My Boat Show Phobia
The last time I attended the boat show, I ended up buying a boat. So I have been reticent to return ever since. I know what you’re thinking – isn’t that a reasonable thing to be doing at a boat show? Well, my darling wife would certainly agree.
For me a boat show is more about admiring and dreaming. I see a speedboat, and my mind drifts off. Suddenly I am James Bond, racing around the bay after some evil mastermind – with a bevy of bikini clad ladies lounging in the bow seats, of course. When I see a sailboat, I imagine myself hiked out, bearing down on the finish line in pursuit of America’s Cup. Down one aisle I happen upon a sleek jet boat, and I zone out. I am dressed in leather hood and goggles, skipping across the lake, out to break all the speed records. I come across a beautiful yacht, and I am suddenly the millionaire skipper. I ask daft questions like: “What does the gas cost to run this thing?” – A query which immediately clues in the perceptive sales representative that I am indeed not a millionaire, nor a potential millionaire’s yacht candidate.

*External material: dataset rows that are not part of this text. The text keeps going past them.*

Calculated properties

[DFT (r2SCAN)] TaMo7 (P4/mmm), -1.6% uniaxial strain along [110]: volume per atom = 15.8 Å³/atom
[SCAN+rVV10] Hf2ZrSe4Te2 (P-3m1): density of states within about 0.2 eV of the Fermi energy = 0.147 states/eV per atom
[hybrid DFT (HSE06)] Zr6RuCd2 (P-62m): density of states within about 0.2 eV of the Fermi energy = 0.707 states/eV per atom, modulus of rigidity (Hill average) = 36.05 GPa, modulus of elasticity (Hill average) = 96.25 GPa, C11 = 148.3 GPa, C12 = 81.68 GPa, C13 = 64.99 GPa
[DFT (r2SCAN)] ordered Hf0.5Zr0.5Nb2MoC3 (Pm): enthalpy of formation = -0.56 eV per atom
We ran DFT (r2SCAN) on Sn2Ti6C5 (No. 166) and found that its atomic volume is 12.8 Å^3/atom.

When PtK2F4 (No. 12) is calculated with r2SCAN+rVV10, the atomic volume is 16.7 Å^3/atom.

We ran DFT-PBEsol on TiTb2N2S2 (No. 64) and found that its atomic volume is 15.6 Å^3/atom.

We ran DFT (r2SCAN) on YbCuSb (P63/mmc) and found that its atomic volume is 22.3 Å^3/atom.

We ran DFT (r2SCAN) on InSr2N (No. 63) and found that its atomic volume is 26.1 Å^3/atom.

When Hg3Se2F2 (No. 199) is calculated with r2SCAN+rVV10, the atomic volume is 20.4 Å^3/atom.

We ran DFT-PBE on InLa3 (No. 225) and found that its atomic volume is 32.9 Å^3/atom. When InLa3 (Pm-3m) is measured, the volume is 32.88 Å³/atom (diffraction).

When cubic perovskite SrCoO3 (Pm-3m) is calculated with r2SCAN+U, the atomic volume is 11.2 Å^3/atom. When it is measured, the volume is 11.23 Å³/atom (diffraction).

When Ir5Mg2GeB2 (No. 127) is calculated with DFT (r2SCAN), the atomic volume is 12.9 Å^3/atom.

When AlTe2 (No. 12) is calculated with r2SCAN+rVV10, the atomic volume is 31.8 Å^3/atom.

We ran DFT (r2SCAN) on Al3Co (No. 62) and found that its atomic volume is 14.0 Å^3/atom.

We ran vdW-DF-cx on InOCl (indium oxide chloride) (No. 59) and found that its atomic volume is 20.1 Å^3/atom.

When a smooth-talking sales person sees me staring dreamily at his runabout and approaches, I ask a few inane questions, take a handful of brochures and a tidy business card, tell him that I want to check out the rest of the show before returning to make the purchase, and then make my escape, making a mental note of the area of the show to avoid for the rest of my visit.
My wife, on the other hand, ignores all the fancy vessels, sleek watercraft, lightweight canoes and polished wooden rowboats, she even ignores me until she comes across a comfy, practical pontoon boat, and says: “This is exactly what we need.” The sales rep moves in. No matter how many useless excuses I throw out there to ward him off, I know I’ve lost the battle before it has even begun.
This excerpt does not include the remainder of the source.